Born in Hongkong, David Wong studied Engineering at the University of California. He worked as an engineer and professor before starting his own company with David Lindsay. D2 Technologies was their second startup.
Jon Wu, born and raised in Taiwan, received his PhD from Tsinghua University in Computer Engineering. Jon was running the Wi-Fi phone business unit at Inventec when he met David. D2 was looking to develop a mobile operating system based on Linux with a web browser and Java. Jon supplied David with the Linux phone platform he developed for Skype. Just before the OS product was completed, Google announced Android – an open source mobile phone OS built on Linux with a browser and Java! D2 scrapped the project immediately.
D2 turned its attention to developing mobile apps for communications. Hoping to breathe new life into mobile services, D2 focused on rich communications services (RCS).

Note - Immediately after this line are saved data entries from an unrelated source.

ML-RPBE gives a (01-12)-oriented surface of Pa4Y3CeGe8 [#166] an adsorption energy of S by RPBE of -1.92 eV. ML-RPBE predicts that the (100) surface of Zr6Pd16Be7 [Fm-3m] has an adsorption energy of H by RPBE of -0.65 eV. an ML model of the study of adsorption in HSE06+D4 (starting from r²SCAN's structures) predicts that a (011)-oriented surface of V2Te21P3Ir30 [#47] has an adsorption energy of CO by HSE06+D4 of -2.05 eV. ML-RPBE gives the (001) surface of Ir14ZrSn [Cmmm] an adsorption energy of O by RPBE of 0.69 eV. an ML model of the study of adsorption in HSE06 (starting from r²SCAN's structures) gives the (100) surface of Pr2VO4(SbO4) [P4/m] an adsorption energy of H by HSE06 of -0.66 eV. an ML model of the study of adsorption in HSE06 (starting from r²SCAN's structures) gives a (211)-oriented surface of ZrSbCo [#74] an adsorption energy of F by HSE06 of -2.13 eV. an ML model of the study of adsorption in HSE06 (starting from r²SCAN's structures) predicts that the (101) surface of ScPd2Al2 [C2/m] has an adsorption energy of CO by HSE06 of -1.25 eV. ML-RPBE gives a (001)-oriented surface of Al4SmC3N [#11] an adsorption energy of C by RPBE of 3.39 eV. ML-DFT (r2SCAN) gives the (20-1) surface of BaCeSe4 [C2/m] an adsorption energy of H by r2SCAN of -0.04 eV. ML-RPBE predicts that a (0001)-oriented surface of ZrMnO3 [#148] has an adsorption energy of C by RPBE of 4.69 eV. ML-RPBE predicts that a (10-11)-oriented surface of Pd6Mg2As3 [#189] has an adsorption energy of C by RPBE of 3.29 eV. ML-DFT (r2SCAN) gives a (211)-oriented surface of HfCeCN [#123] an adsorption energy of H by r2SCAN of -0.72 eV.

Crystal  Symmetry  System  Functional  Remark  Result
P2O5  P41212  (001) surface, from the bulk band edges  ML-HSE  -  ionization energy 11.29 eV
SrCa₃Hf₂Mo₂O₁₂  C2/c  -  ML-r2SCAN+U and HSE06  -  electronic permittivity 4.70
a-SiO₂–GeO₂–BaO (55 mol% SiO₂, 37 mol% GeO₂, 8 mol% BaO)  -  -  ML-r2SCAN with HSE06's shift  a learned potential made the glass; this method failed a lab check  predicted Tauc gap 5.50 eV
Cu  Fm-3m  dilute As solute  ML-r²SCAN  -  heat of solution from its element 0.36 eV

Jon joined D2 in 2012 to help develop RCS. Despite strong interest from leading mobile carriers like Telefonica, Orange, Deutsche Telekom, and China Mobile, users showed no interest. WeChat, LINE, and WhatsApp had a stronghold on the user base. RCS was too little too late. And when Google purchased a cloud-based RCS startup in 2015 and announced their intention to open source the entire project, RCS startups vanished overnight.
D2 looked to re-deploy its RCS technology as a SaaS (software as a service). The consumer chat and voice market were too mature to enter, but there was still a window for business chat. There were a few startups in the space, but adoption was slow and there was no clear winner. So D2 created a new SaaS company, D2 Nova, to develop a business messaging app. It took D2 over a year to develop a competitive product: team.biz. By the time it entered the market, the business chat market had exploded, and Slack had secured the market with over 100 million of investment. D2 Nova knew team.biz was a competitive product, but too late in the market and with too little money to compete, they stopped marketing it in 2017. Team.biz continues as a free service and, with offices in Santa Barbara, California and Taipei, it enables our teams at D2 Nova to collaborate every day.

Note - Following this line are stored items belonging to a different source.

Formula; Symmetry; Functional; Remark; Highest optical phonon frequency at Γ [1/cm]
Si2Te3S; Cm; ML-r²SCAN+rVV10; without LO-TO splitting; 518
Tl4CoGeF10; I4/mmm; ML-r2SCAN; without LO-TO splitting; 602
monoclinic C7H3RbN2O6; C2/c; ML-r²SCAN+rVV10; without LO-TO splitting; 3182
triclinic Na5Zn2AlF12; P-1; ML-r²SCAN+U; without LO-TO splitting; 617
tetragonal LiAgAl2Te4; I-4; ML-r²SCAN+rVV10; without LO-TO splitting; 356
orthorhombic CaFe5O7; Cmcm; ML-r²SCAN+U; without LO-TO splitting; 633
rhombohedral Ti4VTe8; R-3m; ML-r²SCAN+rVV10; without LO-TO splitting; 254
trigonal WMoTe2Se2; P3m1; ML-r²SCAN+rVV10; without LO-TO splitting; 322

With decades of experience in VoIP, voice messaging, and PBX systems and a strong SaaS development team, we wanted to see if we could pivot to the cloud PBX market. Leading manufacturers of PBX had stopped development of new hardware products, and Avaya had declared bankruptcy. The migration from hardware PBX to the cloud was inevitable and imminent.
We knew we had to move quickly and stay lean. In late 2017 David and Jon built a prototype of EVOX with a very small team, and within weeks had started to test the market in Taiwan. We discovered that while the U.S. was migrating to the cloud en masse, with an explosion of cloud services and companies, Taiwan was at least five years behind.

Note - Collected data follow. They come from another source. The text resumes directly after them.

{"formula": "Na4TaNb3N8", "sg": "No. 166", "case": "vanadium on the Ta site", "xc": "ML-DD-RSH-CAM", "remark": "further charges may be stable", "acceptor level (-/0) above Ev [eV]": 1.06}
{"formula": "CaGa2O4", "sg": "Pna21", "case": "N on O's site", "xc": "ML-HSE06", "remark": "further charges may be stable", "acceptor level (-/0) above Ev [eV]": 2.76}
{"formula": "Ag2GaAlS4", "sg": "No. 82", "case": "V_Al", "xc": "ML-r²SCAN with HSE06 band edges", "remark": "further charges may be stable", "acceptor level (-/0) above Ev [eV]": 1.06}
{"formula": "Cs3Rh2Se4", "sg": "No. 15", "case": "As_Se", "xc": "ML-r²SCAN+rVV10 with HSE06 band edges", "remark": "further charges may be stable", "acceptor level (-/0) above Ev [eV]": 0.93}
{"formula": "Ag2InGaS4", "sg": "No. 82", "case": "La_Ga", "xc": "ML-DD-RSH-CAM", "remark": "further charges may be stable", "acceptor level (-/0) above Ev [eV]": 2.50}
{"formula": "Cu4SiP8", "sg": "No. 88", "case": "Se_P", "xc": "ML-DD-RSH-CAM", "remark": "further charges may be stable", "acceptor level (-/0) above Ev [eV]": 1.54}
{"formula": "SnSe2", "sg": "No. 14", "case": "V_Se", "xc": "ML-HSE06", "remark": "further charges may be stable", "acceptor level (-/0) above Ev [eV]": 1.91}
{"formula": "BaEuGaO4", "sg": "No. 19", "case": "Al_Ga", "xc": "ML-r²SCAN with HSE06 band edges", "remark": "further charges may be stable", "acceptor level (-/0) above Ev [eV]": 3.85}
{"formula": "BeV2O6", "sg": "C2/m", "case": "interstitial Be", "xc": "ML-HSE06", "remark": "further charges may be stable", "acceptor level (-/0) above Ev [eV]": 3.54}
{"formula": "BaCd2Ge3O9", "sg": "No. 2", "case": "Al_Ge", "xc": "ML-r²SCAN with HSE06 band edges", "remark": "further charges may be stable", "acceptor level (-/0) above Ev [eV]": 1.25}
{"formula": "Ti3Ru2O11", "sg": "R-3", "case": "Ti on O's site", "xc": "ML-r²SCAN with HSE06 band edges", "remark": "further charges may be stable", "acceptor level (-/0) above Ev [eV]": 1.64}
{"formula": "Al6Ge4TeSe13", "sg": "No. 2", "case": "V_Te", "xc": "ML-HSE06", "remark": "further charges may be stable", "acceptor level (-/0) above Ev [eV]": 1.44}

Everyone in Taiwan has at least one smart phone and carries it everywhere, streaming music and video. But companies in Taiwan are still not sure about migrating to the cloud or giving up their dusty old hardware. Technologically EVOX is more than ready for the market, but we realize the challenge is customer acceptance. This challenge is also our opportunity to make a meaningful difference for our customers.
With an engineering team fully trained in developing cloud apps on Android, iPhone and PCs, our challenge is to create the best customer experience possible for our users to generate market momentum. For that, we have grown our marketing and UX design talent from just two to a size that is equal to our engineering team in one year. And it continues to grow.
We are also uniquely positioned to help our Taiwan customers move to the cloud and stay competitive with the world. Our success would encourage Taiwan’s tech industry to transition from hardware manufacturing to the digital economy. And, as Taiwan’s tech industry transitions to the cloud, we expand with them to build a significant cloud presence across Asia.
As we said, we at D2 Nova aren’t just developing products, we use them every day. EVOX is our in-house business call system. As the EVOX customer base grows, we realized that our customer’s experience didn’t end with a purchase. We needed to keep improving their EVOX experience, and we need to also enable them to offer better service to their customers. For that, we needed better sales and support tools. So, we developed EConnect, a cloud-based contact center which intelligently connects and manages inbound calls to the correct service teams. We look forward to continuing to grow with our customers as we migrate to the cloud together and expand our footprint within and beyond Taiwan.